In the last few weeks I have adapted my Master’s thesis into an article. While working with my results, which were very specific to a certain algorithm, I found that they should be easy to generalise. Together with my Master’s thesis advisor, I worked through this generalisation, ending with far stronger results than those in my thesis.

First, some simple background information. My thesis was about a small part of a query rewriting process, called Ontology Base Data Access (OBDA) rewriting. The full rewriting process rewrites a query (usually a Description logic formula) according to a set of axioms (eg., every house is a building, or everyone who has a child is a parent), before reformulating the result into a different language (usually SQL). The first of these stages is known as ontology rewriting, the second as unfolding. The complete rewriting process can be very time consuming, and so it is often useful to apply knowledge of how a certain query should be rewritten (stored in the form of what we call a perfect rewriting). We obtain such knowledge either through system analysis, or through storing the results of previous rewritings. The topic of my thesis was analysing the effect of applying perfect rewritings in combination with an ontology rewriting algorithm called the Tree-witness rewriting.
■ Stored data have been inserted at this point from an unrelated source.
Rough figures, taken from calculations and perturbed at random

4H-SiC in P63mc, Al substituting for Si in the first coordination shell of the Cl_C substitutional defect by approximate HSE06 => E(+1/0) − E_VBM 2.27 eV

Machine-learning estimates, not calculations

SiC, O_C bound to a nearest-neighbour C vacancy, q = -2, 3C
functional: surrogate r2SCAN
energy barrier for diffusion (excluding formation): 3.84 eV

Surrogate-model predictions

Co₂MnSi (110) on Nb₂B₃ (010)
functional: ML-r2SCAN+rVV10
work of separation: 4.1 J/m²

Fm-3m HgF2(111) on Pnma PbCl2(001)
functional: ML-r2SCAN+rVV10
work of separation: 0.5 J/m²

HfN (100) on PbSe (100)
functional: ML-r2SCAN+rVV10
remark: this method failed a lab check: work of separation
work of separation: 1.6 J/m²

NbAs (001) on Ru (0001)
functional: ML-r2SCAN+rVV10
work of separation: 5.3 J/m²

Gd₂BiO₂ (101) on Cu₂ZnSiS₄ (010)
functional: ML-r2SCAN+rVV10
remark: this method failed a lab check: work of separation
work of separation: 0.8 J/m²

La₃TaO₇ (110) on Li₂S (111)
functional: ML-r2SCAN+rVV10
work of separation: 1.4 J/m²

LaGa₂ (10-12) on BaO₂ (001)
functional: ML-r2SCAN+rVV10
remark: this method failed a lab check: work of separation
work of separation: 1.7 J/m²

ZrC (100) on NbGe₂ (10-10)
functional: ML-r2SCAN+rVV10
work of separation: 2.4 J/m²

Ni (111) on RuSe₂ (100)
functional: ML-r2SCAN+rVV10
remark: this method failed a lab check: work of separation
work of separation: 2.4 J/m²

Li (100) on Sr₂Ge (100)
functional: ML-r2SCAN+rVV10
remark: this method failed a lab check: work of separation
work of separation: 0.9 J/m²

Ir₃Ge₇ (110) on La₁₀Si₈O₃ (10-10)
functional: ML-r2SCAN+rVV10
work of separation: 2.4 J/m²

ZrNi₃ (0001) on ZrTe₂ (0001)
functional: ML-r2SCAN+rVV10
work of separation: 1.5 J/m²

Y₆WO₁₂ (11-20) on BaBr₂ (001)
functional: ML-r2SCAN+rVV10
work of separation: 0.8 J/m²

Pm-3n Cr3Si(100) on I4/mmm TiH2(112)
functional: ML-r2SCAN+rVV10
work of separation: 4 J/m²

CaCO₃ (10-11) on Pb₃O₄ (110)
functional: ML-r2SCAN+rVV10
work of separation: 0.6 J/m²

NbRu (111) on NaBr (100)
functional: ML-r2SCAN+rVV10
remark: this method failed a lab check: work of separation
work of separation: 0.9 J/m²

As we reread my results, we realised that we should be able to improve on them. My key result had been a set of observations about which perfect rewritings were most useful to apply in combination with the Tree-witness rewriting, and we felt that we should be able to quantify my results. While working on our improvements, we soon realised that the mechanics of the ontology rewriting were not relevant to the way we measured the usefulness of a perfect rewriting. Instead of trying to predict the savings achieved when applying a perfect rewriting, we could measure this saving by applying the rewriting algorithm.

Again, some theory. Rewriting a query in an OBDA system can result in an exponential increase in query size. In most applications, the resulting query contains much redundancy, and can be shortened significantly, at the cost of much computation. If we happen to know how a query is rewritten, we say we have a perfect rewriting of that query, and we do not need to rewrite it again. Another interesting situation is when we have a perfect rewriting for a part of a query. It turns out that, under certain conditions, it is possible to apply a perfect rewriting to parts of a query. The result is that we have to rewrite a smaller query, which is very good news considering how poorly OBDA rewriting scales with query size.
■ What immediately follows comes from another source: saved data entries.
Machine-learning estimates, not calculations

compound  space group  case  method  remark  result
4H-silicon carbide  -  complex of C-site O and Si-site F  ML-HSE06  shallow levels aren't counted  (+3/+2) charge transition level above the VBM 0.49 eV
2H-molybdenum disulfide  -  complex of the Mo self-interstitial and S-site Cl  ML-predicted HSE06  shallow levels aren't counted  (+2/+1) charge transition level above the VBM 0.38 eV
anatase titanium dioxide  I4₁/amd, no. 141  complex of the Ti self-interstitial and Ti-site Ge  ML-predicted HSE06  shallow levels aren't counted  (+3/+2) charge transition level below the CBM 0.34 eV
Si (silicon)  -  complex of Br at a substitutional site and As at a substitutional site  estimated HSE06  shallow levels aren't counted  (+1/0) charge transition level below the CBM 0.34 eV
GaN (gallium nitride)  -  complex of Ga-site W and Ga-site As  ML-estimated HSE06  shallow levels aren't counted  (+2/+1) charge transition level above the VBM 2.07 eV
ZnTe (zinc telluride)  -  complex of the Zn vacancy and Zn-site As  estimated HSE06  -  E_bind (As_Zn⁺¹ + V_Zn⁰ ⇌ (As_Zn–V_Zn)⁺¹, energy cost of separating the pair) 0.3 eV
hexagonal La2O3  P-3m1  C on La's site next to Ga on O's site  surrogate HSE06  shallow levels aren't counted  (-4/-5) charge transition level above the VBM 4.71 eV
GeO2  P3121  N migration by the interstitial mechanism, α-quartz, charge -3  ML-estimated r2SCAN  -  migration barrier 1.65 eV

Rough figures, taken from calculations and perturbed at random

[approximate HSE06 hybrid DFT] 4H-silicon carbide, Be–B defect pair (BeSi–BSi): transition level ε(0/−) measured from the VBM = 0.31 eV
[approximate HSE06 hybrid DFT] beta-Si3N4 (space group P63/m), Hf on Si's site: transition level ε(0/−) measured from the VBM = 4.5 eV
[approximate HSE06 hybrid DFT] sapphire (alumina), Zr–Y defect pair (ZrAl–YAl) (remark: some electrons of Y_Al–Zr_Al(-2) may be the host's own): transition level ε(−/2−) measured from the VBM = 7.57 eV
[approximate HSE06 hybrid DFT] monoclinic zirconia (space group P2₁/c), vacancy–F defect pair (VO–FO) (remark: at or just beyond a band edge in HSE06): transition level ε(−/2−) measured from the VBM = 5.05 eV
[approximate HSE06 hybrid DFT] monoclinic ordered Hf₀.₅Zr₀.₅O₂ (space group Pc), Ta–Al defect pair (TaHf–AlHf), ordered alloy phase (remark: the host may rearrange around Al_Hf–Ta_Hf(+2)): transition level ε(2+/+) measured from the VBM = 0.69 eV
[approximate HSE06 hybrid DFT] C-type scandium oxide, N–Mg defect pair (NO–MgSc): transition level ε(−/2−) measured from the VBM = 3.21 eV
[approximate HSE06 hybrid DFT] ferroelectric orthorhombic hafnium oxide, La–Al defect pair (LaHf–AlHf) (remark: the host may rearrange around Al_Hf–La_Hf(0)): transition level ε(0/2−) measured from the VBM = 1.33 eV
[approximate HSE06 hybrid DFT] w-aluminum nitride, S–Li defect pair (SN–LiAl): transition level ε(2+/+) measured from the VBM = 0.41 eV
[approximate HSE06 hybrid DFT] low quartz (silica), Zr–P defect pair (ZrSi–PSi) (remark: the host may rearrange around P_Si–Zr_Si(-1)): transition level ε(+/−) measured from the VBM = 5.39 eV
[approximate HSE06 hybrid DFT] wurtzite ZnO (space group P63mc), Ag on Zn's site: transition level ε(0/−) measured from the VBM = 0.99 eV
[approximate HSE06 hybrid DFT] bixbyite indium oxide (space group Ia3̄), S replacing O (SO) (remark: the host may rearrange around S_O(+4); S_O(+4) may not be converged): transition level ε(4+/2+) measured from the VBM = 0.51 eV
[approximate HSE06 hybrid DFT] β-gallium oxide (space group C2/m), Fe–Be defect pair (FeGa–BeGa): transition level ε(+/0) measured from the VBM = 0.6 eV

The realisation that came upon us was that the exact gain of applying a perfect rewriting was reflected by how much work went into finding that perfect rewriting in the first place. By quantifying this work, we could create a measure that could order perfect rewritings according to how useful they would be. Why is this important? Because it is not always possible to apply any combinations of perfect rewritings. We may have to chose between different combinations, and when we do, it is very good to have a measure of their usefulness.

The final paper, which is more a continuation of my Master’s thesis that an adaptation, was submitted to the 28th International Workshop on Description Logics.